Aim of the exercise> Exact reproduction required: print each line of the material below.

Given material>

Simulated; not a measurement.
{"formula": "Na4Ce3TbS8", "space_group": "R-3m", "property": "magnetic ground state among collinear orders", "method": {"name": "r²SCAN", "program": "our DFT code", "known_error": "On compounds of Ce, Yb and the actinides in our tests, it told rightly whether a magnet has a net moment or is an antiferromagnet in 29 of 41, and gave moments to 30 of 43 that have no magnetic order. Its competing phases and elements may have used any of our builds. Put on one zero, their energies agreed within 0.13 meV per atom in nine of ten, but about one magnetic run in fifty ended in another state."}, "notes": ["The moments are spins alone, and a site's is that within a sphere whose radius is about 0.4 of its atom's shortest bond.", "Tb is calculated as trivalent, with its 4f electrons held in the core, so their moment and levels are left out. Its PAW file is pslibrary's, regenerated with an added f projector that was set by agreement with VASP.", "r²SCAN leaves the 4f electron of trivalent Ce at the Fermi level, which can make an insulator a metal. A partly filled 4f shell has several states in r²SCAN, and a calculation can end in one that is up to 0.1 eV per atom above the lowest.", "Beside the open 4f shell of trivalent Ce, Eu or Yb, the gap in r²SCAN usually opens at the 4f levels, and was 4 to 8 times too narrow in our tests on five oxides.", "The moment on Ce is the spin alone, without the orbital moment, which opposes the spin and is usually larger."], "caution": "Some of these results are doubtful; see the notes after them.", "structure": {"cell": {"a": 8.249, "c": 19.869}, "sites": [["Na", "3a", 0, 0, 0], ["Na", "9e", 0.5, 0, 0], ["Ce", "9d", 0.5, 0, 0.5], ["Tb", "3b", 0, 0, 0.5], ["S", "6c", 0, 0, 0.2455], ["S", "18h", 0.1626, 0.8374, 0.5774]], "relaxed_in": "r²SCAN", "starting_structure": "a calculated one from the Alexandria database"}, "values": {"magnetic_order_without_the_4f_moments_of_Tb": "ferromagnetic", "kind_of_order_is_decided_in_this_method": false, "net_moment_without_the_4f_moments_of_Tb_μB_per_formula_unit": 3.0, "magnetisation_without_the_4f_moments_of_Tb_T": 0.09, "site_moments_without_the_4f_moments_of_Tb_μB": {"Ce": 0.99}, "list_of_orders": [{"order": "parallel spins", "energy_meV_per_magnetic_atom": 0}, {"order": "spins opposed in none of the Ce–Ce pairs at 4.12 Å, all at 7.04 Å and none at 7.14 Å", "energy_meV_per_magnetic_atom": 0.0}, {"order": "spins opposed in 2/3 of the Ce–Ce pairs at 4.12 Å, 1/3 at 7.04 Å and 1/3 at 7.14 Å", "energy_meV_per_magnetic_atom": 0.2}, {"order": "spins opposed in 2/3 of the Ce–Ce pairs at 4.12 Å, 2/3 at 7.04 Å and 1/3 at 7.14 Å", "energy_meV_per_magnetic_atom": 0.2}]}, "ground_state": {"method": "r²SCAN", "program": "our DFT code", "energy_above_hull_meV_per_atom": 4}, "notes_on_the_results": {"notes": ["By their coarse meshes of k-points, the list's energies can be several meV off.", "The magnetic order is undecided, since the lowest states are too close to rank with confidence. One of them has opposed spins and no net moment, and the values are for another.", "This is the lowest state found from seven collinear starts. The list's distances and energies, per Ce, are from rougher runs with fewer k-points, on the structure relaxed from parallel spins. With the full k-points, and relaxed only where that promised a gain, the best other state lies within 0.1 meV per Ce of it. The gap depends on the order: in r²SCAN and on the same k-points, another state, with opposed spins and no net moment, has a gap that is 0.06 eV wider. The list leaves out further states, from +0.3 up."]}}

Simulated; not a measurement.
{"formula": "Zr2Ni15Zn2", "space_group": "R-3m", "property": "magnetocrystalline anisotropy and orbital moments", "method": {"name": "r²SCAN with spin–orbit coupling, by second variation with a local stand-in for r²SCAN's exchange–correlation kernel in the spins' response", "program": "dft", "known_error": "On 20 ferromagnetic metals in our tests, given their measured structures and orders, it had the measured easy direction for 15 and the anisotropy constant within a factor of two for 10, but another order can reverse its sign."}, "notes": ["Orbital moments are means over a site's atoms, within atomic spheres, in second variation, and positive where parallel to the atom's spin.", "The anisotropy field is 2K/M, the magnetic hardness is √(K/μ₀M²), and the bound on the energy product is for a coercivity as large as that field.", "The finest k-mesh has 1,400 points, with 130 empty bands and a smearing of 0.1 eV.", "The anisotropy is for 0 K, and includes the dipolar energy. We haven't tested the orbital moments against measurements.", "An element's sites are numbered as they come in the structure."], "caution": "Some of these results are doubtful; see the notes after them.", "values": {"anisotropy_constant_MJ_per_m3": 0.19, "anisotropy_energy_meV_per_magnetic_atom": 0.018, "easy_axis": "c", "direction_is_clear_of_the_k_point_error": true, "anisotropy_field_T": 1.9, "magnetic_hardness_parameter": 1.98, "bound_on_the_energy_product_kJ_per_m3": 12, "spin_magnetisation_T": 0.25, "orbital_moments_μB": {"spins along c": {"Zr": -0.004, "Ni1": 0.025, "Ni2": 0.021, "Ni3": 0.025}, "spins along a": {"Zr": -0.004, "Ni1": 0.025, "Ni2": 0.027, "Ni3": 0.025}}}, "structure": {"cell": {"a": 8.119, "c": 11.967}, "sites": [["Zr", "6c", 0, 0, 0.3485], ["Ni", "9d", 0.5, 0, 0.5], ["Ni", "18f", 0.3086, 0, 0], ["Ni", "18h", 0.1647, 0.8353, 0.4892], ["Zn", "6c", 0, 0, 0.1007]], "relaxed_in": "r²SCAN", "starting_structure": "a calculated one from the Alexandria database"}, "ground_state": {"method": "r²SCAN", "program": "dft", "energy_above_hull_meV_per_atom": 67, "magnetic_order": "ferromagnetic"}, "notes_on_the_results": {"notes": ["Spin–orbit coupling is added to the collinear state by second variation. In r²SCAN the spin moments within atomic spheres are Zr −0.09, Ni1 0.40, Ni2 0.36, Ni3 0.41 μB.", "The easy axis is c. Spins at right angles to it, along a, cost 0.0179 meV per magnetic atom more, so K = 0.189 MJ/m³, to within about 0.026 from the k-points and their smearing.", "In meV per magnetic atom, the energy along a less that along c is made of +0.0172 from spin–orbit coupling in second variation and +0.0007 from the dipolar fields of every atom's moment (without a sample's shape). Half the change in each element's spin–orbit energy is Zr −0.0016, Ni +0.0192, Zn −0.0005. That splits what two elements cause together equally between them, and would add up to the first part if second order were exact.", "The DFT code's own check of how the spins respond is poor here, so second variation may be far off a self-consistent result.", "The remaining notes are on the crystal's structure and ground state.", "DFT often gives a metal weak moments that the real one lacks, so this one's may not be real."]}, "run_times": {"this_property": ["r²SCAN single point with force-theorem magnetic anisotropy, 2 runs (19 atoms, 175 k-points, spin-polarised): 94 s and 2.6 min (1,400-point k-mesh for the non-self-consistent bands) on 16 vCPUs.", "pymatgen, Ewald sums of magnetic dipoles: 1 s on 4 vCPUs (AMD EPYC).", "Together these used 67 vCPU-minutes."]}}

Written response>
Simulated; not a measurement.
{"formula": "Na4Ce3TbS8", "space_group": "R-3m", "property": "magnetic ground state among collinear orders", "method": {"name": "r²SCAN", "program": "our DFT code", "known_error": "On compounds of Ce, Yb and the actinides in our tests, it told rightly whether a magnet has a net moment or is an antiferromagnet in 29 of 41, and gave moments to 30 of 43 that have no magnetic order. Its competing phases and elements may have used any of our builds. Put on one zero, their energies agreed within 0.13 meV per atom in nine of ten, but about one magnetic run in fifty ended in another state."}, "notes": ["The moments are spins alone, and a site's is that within a sphere whose radius is about 0.4 of its atom's shortest bond.", "Tb is calculated as trivalent, with its 4f electrons held in the core, so their moment and levels are left out. Its PAW file is pslibrary's, regenerated with an added f projector that was set by agreement with VASP.", "r²SCAN leaves the 4f electron of trivalent Ce at the Fermi level, which can make an insulator a metal. A partly filled 4f shell has several states in r²SCAN, and a calculation can end in one that is up to 0.1 eV per atom above the lowest.", "Beside the open 4f shell of trivalent Ce, Eu or Yb, the gap in r²SCAN usually opens at the 4f levels, and was 4 to 8 times too narrow in our tests on five oxides.", "The moment on Ce is the spin alone, without the orbital moment, which opposes the spin and is usually larger."], "caution": "Some of these results are doubtful; see the notes after them.", "structure": {"cell": {"a": 8.249, "c": 19.869}, "sites": [["Na", "3a", 0, 0, 0], ["Na", "9e", 0.5, 0, 0], ["Ce", "9d", 0.5, 0, 0.5], ["Tb", "3b", 0, 0, 0.5], ["S", "6c", 0, 0, 0.2455], ["S", "18h", 0.1626, 0.8374, 0.5774]], "relaxed_in": "r²SCAN", "starting_structure": "a calculated one from the Alexandria database"}, "values": {"magnetic_order_without_the_4f_moments_of_Tb": "ferromagnetic", "kind_of_order_is_decided_in_this_method": false, "net_moment_without_the_4f_moments_of_Tb_μB_per_formula_unit": 3.0, "magnetisation_without_the_4f_moments_of_Tb_T": 0.09, "site_moments_without_the_4f_moments_of_Tb_μB": {"Ce": 0.99}, "list_of_orders": [{"order": "parallel spins", "energy_meV_per_magnetic_atom": 0}, {"order": "spins opposed in none of the Ce–Ce pairs at 4.12 Å, all at 7.04 Å and none at 7.14 Å", "energy_meV_per_magnetic_atom": 0.0}, {"order": "spins opposed in 2/3 of the Ce–Ce pairs at 4.12 Å, 1/3 at 7.04 Å and 1/3 at 7.14 Å", "energy_meV_per_magnetic_atom": 0.2}, {"order": "spins opposed in 2/3 of the Ce–Ce pairs at 4.12 Å, 2/3 at 7.04 Å and 1/3 at 7.14 Å", "energy_meV_per_magnetic_atom": 0.2}]}, "ground_state": {"method": "r²SCAN", "program": "our DFT code", "energy_above_hull_meV_per_atom": 4}, "notes_on_the_results": {"notes": ["By their coarse meshes of k-points, the list's energies can be several meV off.", "The magnetic order is undecided, since the lowest states are too close to rank with confidence. One of them has opposed spins and no net moment, and the values are for another.", "This is the lowest state found from seven collinear starts. The list's distances and energies, per Ce, are from rougher runs with fewer k-points, on the structure relaxed from parallel spins. With the full k-points, and relaxed only where that promised a gain, the best other state lies within 0.1 meV per Ce of it. The gap depends on the order: in r²SCAN and on the same k-points, another state, with opposed spins and no net moment, has a gap that is 0.06 eV wider. The list leaves out further states, from +0.3 up."]}}

Simulated; not a measurement.
{"formula": "Zr2Ni15Zn2", "space_group": "R-3m", "property": "magnetocrystalline anisotropy and orbital moments", "method": {"name": "r²SCAN with spin–orbit coupling, by second variation with a local stand-in for r²SCAN's exchange–correlation kernel in the spins' response", "program": "dft", "known_error": "On 20 ferromagnetic metals in our tests, given their measured structures and orders, it had the measured easy direction for 15 and the anisotropy constant within a factor of two for 10, but another order can reverse its sign."}, "notes": ["Orbital moments are means over a site's atoms, within atomic spheres, in second variation, and positive where parallel to the atom's spin.", "The anisotropy field is 2K/M, the magnetic hardness is √(K/μ₀M²), and the bound on the energy product is for a coercivity as large as that field.", "The finest k-mesh has 1,400 points, with 130 empty bands and a smearing of 0.1 eV.", "The anisotropy is for 0 K, and includes the dipolar energy. We haven't tested the orbital moments against measurements.", "An element's sites are numbered as they come in the structure."], "caution": "Some of these results are doubtful; see the notes after them.", "values": {"anisotropy_constant_MJ_per_m3": 0.19, "anisotropy_energy_meV_per_magnetic_atom": 0.018, "easy_axis": "c", "direction_is_clear_of_the_k_point_error": true, "anisotropy_field_T": 1.9, "magnetic_hardness_parameter": 1.98, "bound_on_the_energy_product_kJ_per_m3": 12, "spin_magnetisation_T": 0.25, "orbital_moments_μB": {"spins along c": {"Zr": -0.004, "Ni1": 0.025, "Ni2": 0.021, "Ni3": 0.025}, "spins along a": {"Zr": -0.004, "Ni1": 0.025, "Ni2": 0.027, "Ni3": 0.025}}}, "structure": {"cell": {"a": 8.119, "c": 11.967}, "sites": [["Zr", "6c", 0, 0, 0.3485], ["Ni", "9d", 0.5, 0, 0.5], ["Ni", "18f", 0.3086, 0, 0], ["Ni", "18h", 0.1647, 0.8353, 0.4892], ["Zn", "6c", 0, 0, 0.1007]], "relaxed_in": "r²SCAN", "starting_structure": "a calculated one from the Alexandria database"}, "ground_state": {"method": "r²SCAN", "program": "dft", "energy_above_hull_meV_per_atom": 67, "magnetic_order": "ferromagnetic"}, "notes_on_the_results": {"notes": ["Spin–orbit coupling is added to the collinear state by second variation. In r²SCAN the spin moments within atomic spheres are Zr −0.09, Ni1 0.40, Ni2 0.36, Ni3 0.41 μB.", "The easy axis is c. Spins at right angles to it, along a, cost 0.0179 meV per magnetic atom more, so K = 0.189 MJ/m³, to within about 0.026 from the k-points and their smearing.", "In meV per magnetic atom, the energy along a less that along c is made of +0.0172 from spin–orbit coupling in second variation and +0.0007 from the dipolar fields of every atom's moment (without a sample's shape). Half the change in each element's spin–orbit energy is Zr −0.0016, Ni +0.0192, Zn −0.0005. That splits what two elements cause together equally between them, and would add up to the first part if second order were exact.", "The DFT code's own check of how the spins respond is poor here, so second variation may be far off a self-consistent result.", "The remaining notes are on the crystal's structure and ground state.", "DFT often gives a metal weak moments that the real one lacks, so this one's may not be real."]}, "run_times": {"this_property": ["r²SCAN single point with force-theorem magnetic anisotropy, 2 runs (19 atoms, 175 k-points, spin-polarised): 94 s and 2.6 min (1,400-point k-mesh for the non-self-consistent bands) on 16 vCPUs.", "pymatgen, Ewald sums of magnetic dipoles: 1 s on 4 vCPUs (AMD EPYC).", "Together these used 67 vCPU-minutes."]}}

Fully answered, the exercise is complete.